• _SELECTED PASSAGE_
□ □ □ □ □
[Date Prev][Date Next][Thread Prev][Thread Next][Date Index][Thread Index]
[RFC v3 23/29] vhost: Use a tree to store memory mappings
From: |
Eugenio Pérez |
Subject: |
[RFC v3 23/29] vhost: Use a tree to store memory mappings |
Date: |
Wed, 19 May 2021 18:28:57 +0200 |
At the moment, the tree is only used to store 1:1 maps of the qemu
virtual addresses of shadow virtqueue vring and the guest's addresses.
In other words, the tree only serves to check if the address the guest
exposed is valid at the moment qemu receives the miss.
It does not work if device has restrictions in its iova
range at the moment.
Updates to tree are protected by BQL, each one always run from main
event loop context. vhost_device_iotlb_miss runs in the same one on
reading it.
Signed-off-by: Eugenio Pérez <eperezma@redhat.com>
---
include/hw/virtio/vhost.h | 3 +
hw/virtio/vhost.c | 121 ++++++++++++++++++++++++++++++--------
2 files changed, 99 insertions(+), 25 deletions(-)
diff --git a/include/hw/virtio/vhost.h b/include/hw/virtio/vhost.h
index c97a4c0017..773f882145 100644
--- a/include/hw/virtio/vhost.h
+++ b/include/hw/virtio/vhost.h
@@ -2,6 +2,7 @@
#define VHOST_H
#include "hw/virtio/vhost-backend.h"
+#include "hw/virtio/vhost-iova-tree.h"
#include "hw/virtio/virtio.h"
□ □ □ □ □
• _TASKS TO CARRY OUT_
A. According to the patch message on storing vhost memory mappings in a tree, by what are updates to the tree protected?
B. Decide whether each of the following statements agrees with the patch message on storing vhost memory mappings in a tree. For each, reply yes or no and quote the deciding words of the message exactly.
(i) The tree currently works even when the device has restrictions in its iova range.
(ii) Each update to the tree is always run from the main event loop context.
(iii) The patch changes three files.
□ □ □ □ □
Relaxed structures: NaInGeO4

In NaInGeO4, every Ge atom was replaced by Si, Sn or Pb. Each began in the structure of NaInGeO4, and the atoms and the lattice relaxed within its symmetry.

NaInSiO4 (I-4), relaxed in PBEsol:
{"group": "I-4", "cell": {"a": 4.941, "c": 8.714}, "sites": [["In", "2d", 0, 0.5, 0.75], ["Na", "2a", 0, 0, 0], ["O", "8g", 0.1651, 0.2215, 0.6051], ["Si", "2b", 0, 0, 0.5]]}

NaInSnO4 (I-4), relaxed in PBEsol:
{"group": "I-4", "cell": {"a": 5.282, "c": 9.101}, "sites": [["In", "2d", 0, 0.5, 0.75], ["Na", "2a", 0, 0, 0], ["O", "8g", 0.1871, 0.2535, 0.6146], ["Sn", "2b", 0, 0, 0.5]]}

NaInPbO4 (I-4), relaxed in PBEsol (doubtful: two programs disagree under PBEsol):
{"group": "I-4", "cell": {"a": 5.443, "c": 8.931}, "sites": [["In", "2d", 0, 0.5, 0.75], ["Na", "2a", 0, 0, 0], ["O", "8g", 0.1969, 0.2625, 0.6183], ["Pb", "2b", 0, 0, 0.5]]}

NaInSnO4 (I-4), held on the lattice of NaInGeO4, relaxed in r2SCAN:
{"group": "I-4", "cell": {"a": 5.039, "c": 8.876}, "sites": [["In", "2d", 0, 0.5, 0.75], ["Na", "2a", 0, 0, 0], ["O", "8g", 0.2104, 0.244, 0.6202], ["Sn", "2b", 0, 0, 0.5]]}

NaInSnO4 (I-4), held on the lattice of NaInGeO4, relaxed in PBEsol:
{"group": "I-4", "cell": {"a": 5.07, "c": 8.808}, "sites": [["In", "2d", 0, 0.5, 0.75], ["Na", "2a", 0, 0, 0], ["O", "8g", 0.2111, 0.2434, 0.621], ["Sn", "2b", 0, 0, 0.5]]}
□ □ □ □ □
• _COMPLETED EXERCISE_
A. Updates to the tree are protected by BQL.

B.
(i) No: "It does not work if device has restrictions in its iova range at the moment."
(ii) Yes: "each one always run from main event loop context"
(iii) No: "2 files changed"